BY: OPINION of EARL E. HARTLEY, Attorney General

TO: Mr. Alexander F. Sceresse District Attorney County Court House Albuquerque, New Mexico

QUESTION

QUESTIONS

1. Are the provisions of the Itinerant Vendor Act repealed by implication by Section 15-36-25 authorizing counties to license, regulate and set the license fee for peddlers?

2. Does the Itinerant Vendor Act preclude the county from adopting a "green river ordinance" or a modification thereof, in regard to itinerant vendors and peddlers?

CONCLUSIONS

1. No, but the county can accomplish its aims by an implementing ordinance.

2. No.

OPINION

{*367} ANALYSIS

Prior to answering your questions, we would first point out that some courts have made a distinction between itinerant vendors and peddlers.
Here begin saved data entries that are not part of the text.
DFT results

formula	symmetry	method	remark	volume [Å³ per atom]	measured
LaSeS	Cm	N12	-	27.1	-
ordered Ag2HgSi0.5Ge0.5S3Te	#6	r2SCAN	-	24.6	-
CuC2NH2Br	#2	r2SCAN+D3(BJ)	-	13.3	volume 13.89 Å³/atom (120 K, diffraction)
Bi3Hf4Sb5	#42	PBEsol	-	24.5	-
TiCrIrZn	F-43m	MACE-MPA-0 (machine-learned potential)	-	14.2	-
Al2PN	#123	LAK	-	12.4	-
SrPd2GaSn	P4/nmm	r2SCAN	-	21.8	-
TlMoO4	#65	AM05	doubtful: it relaxed to a cell whose proportions differ from the given one's by over 8%	13.6	-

First-principles data

Formula & Symmetry & Method & Remark & Enthalpy of mixing ΔH_mix from the Cmmm end members Sr3SnTi2O9 and Sr3SnHf2O9 [meV/atom] \\
\hline
Sr3SnHfTiO9 & Amm2, no. 38 & DFT-PBE & doubtful: it includes the strain energy of another functional's geometry & 2.266 \\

See 94 A.L.R., 1083. However, our Itinerant Vendor Act, Section 60-2-1, et seq., defines itinerant vendor as including peddlers and hawkers, but the Act only covers those vendors, peddlers and hawkers who are "transient or temporary."

Under the Itinerant Vendor Act a county license is required in addition to a state license and the fee therefor is set out in Section 60-2-9, N.M.S.A., 1953 Compilation. As we pointed out in Opinion No. 63-131, we must presume that the Itinerant Vendor Act is constitutional and not confiscatory, unreasonable or prohibitive.
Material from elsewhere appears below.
Simulation summary

BaCu<sub>4</sub>SeS<sub>2</sub> (P4/mmm, #123) by DFT (r2SCAN) => formation enthalpy -0.71 eV/atom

In answer to your first question, Section 15-36-25, authorizing counties to regulate and license certain persons, including peddlers, does not repeal the Itinerant Vendor Act by implication. Not only are repeals by implication not favored, but both of these statutory enactments can be harmonized and given effect.

An ordinance 'implementing" the Itinerant Vendor Act can be adopted so long as the fees set forth in Section 60-2-9, supra, are used. Section 60-2-10, N.M.S.A., 1953 Compilation, provides that when the itinerant vendor makes application for a county license, presents his state license to the county clerk for inspection, files a copy of it with the County Clerk and presents a receipt from the treasurer showing the payment of the proper license fee, the county clerk " shall issue to the applicant a county license authorizing him to do business as an 'itinerant vendor' in that county for one year from the date of the issuing of such county license in the particular manner described in such license."

(Emphasis added).

It is the underlined portion of the above-quoted statutory provision that leads us to speak in terms of an implementing ordinance. As we understand it, the county may wish to adopt a "green river ordinance" or a modification thereof. Such an ordinance would not violate Section 60-2-1, et seq., {*368} supra, but the terms of the ordinance should be printed on the license.
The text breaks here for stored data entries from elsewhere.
First-principles data

Q: What does TPSS give for CuPt5 (Cmmm)?
A: The density of states within about 0.2 eV of the Fermi energy is 1.019 states/eV per atom.

Q: What does HSE06 give for CaAu5Si2 (Immm) (+1% uniaxial strain along [010])?
A: The density of states within about 0.2 eV of the Fermi energy is 0.260 states/eV per atom.

Task: estimate the MACE-MPA-0 (machine-learned potential) result for Co2HfP2 (I4/mmm).
Answer: V/N 12.5 A^3/atom

Task: estimate the PET-OMAD-S (machine-learned potential) result for Al4SSe5 (C2/m) (remark: without LO-TO splitting).
Answer: highest Γ-point phonon frequency 404 cm^-1

Q: What does Stillinger-Weber (force field) give for Cd6S5Se (P31m)?
A: The bulk elastic modulus is 60 GPa.

Q: What does LDA give for Ag3Cu3Ti2 (Pmm2) (biaxially strained by +2.4% in the (001) plane, cell otherwise fixed)?
A: The density of states within about 0.2 eV of the Fermi energy is 0.758 states/eV per atom.

Task: estimate the MS-PBEl result for Fe5Ge2 (C2/m) (spin-polarized, FM).
Answer: magnetization M 1.79 μ_B/atom

Task: estimate the PBEsol result for CoFeMn2C4 (I-4) (at the lattice parameters of Mn2FeCoN4).
Answer: average nearest-neighbor distance ⟨d_NN⟩ 1.810 Å and average C-site bond length (4 nearest neighbors) 1.817 Å

Q: What does HSE06 give for AlZr2O (P63/mmc) (at the lattice parameters of Ti2AlO)?
A: The density of states within about 0.2 eV of the Fermi energy is 0.339 states/eV per atom, the G_H is 144.6 GPa, the Young's modulus (Voigt–Reuss–Hill average) is 380.6 GPa, the elastic constant C11 is 476.2 GPa, the elastic constant C12 is 228.4 GPa and the elastic constant C13 is 301.9 GPa.

Q: What does GLLB-SC give for TiCa2O4 (I4/mmm)?
A: The directionally averaged hole effective mass (harmonic mean) is 1.641 m_e.

Q: What does PET-OMat-S (machine-learned potential) give for ZnPb2STe2 (I4/mmm) (at 4.5 GPa)?
A: The V/N is 28.2 A^3/atom.

Q: What does PBEsol give for Ir2Nb3Zr3 (Pmm2)?
A: The E_form is -0.43 eV atom⁻¹.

Green river ordinances, named for the Wyoming town where the question first arose, generally provide that solicitors, peddlers, hawkers, itinerant merchants and transient vendors of merchandise cannot go in or upon private residences unless they have been requested to do so by the individual owner or occupant. Town of Green River v. Bunger, Wyo., 58 P. 2d 456.

Such ordinances have generally been upheld as within the police power, and our own Supreme Court has so ruled. Green v. Town of Gallup, 46 N.M. 71. The rationale for upholding this type ordinance is that since householders individually have the right to exclude solicitors and peddlers, there is no valid reason why they cannot do so collectively through their elected local governing body. The presumption is that in adopting such an ordinance the local governing body expresses the wishes of the majority of householders. Rowe v. City of Pocatello, Idaho, 218 P.24 695; McCormick v. City of Montrose, Colo., 99 P.2d 969: Ex Parte Lewis, Tex., 147 S.W. 2d 478.

As we mentioned, the Itinerant Vendor Act covers only transient or temporary vendors, hawkers and peddlers. Thus the county can, if it wishes, utilize the authority confined in Section 15-36-25 and enact an ordinance regulating all peddlers. As to the nontransient and non-temporary peddlers it can also set the license fee.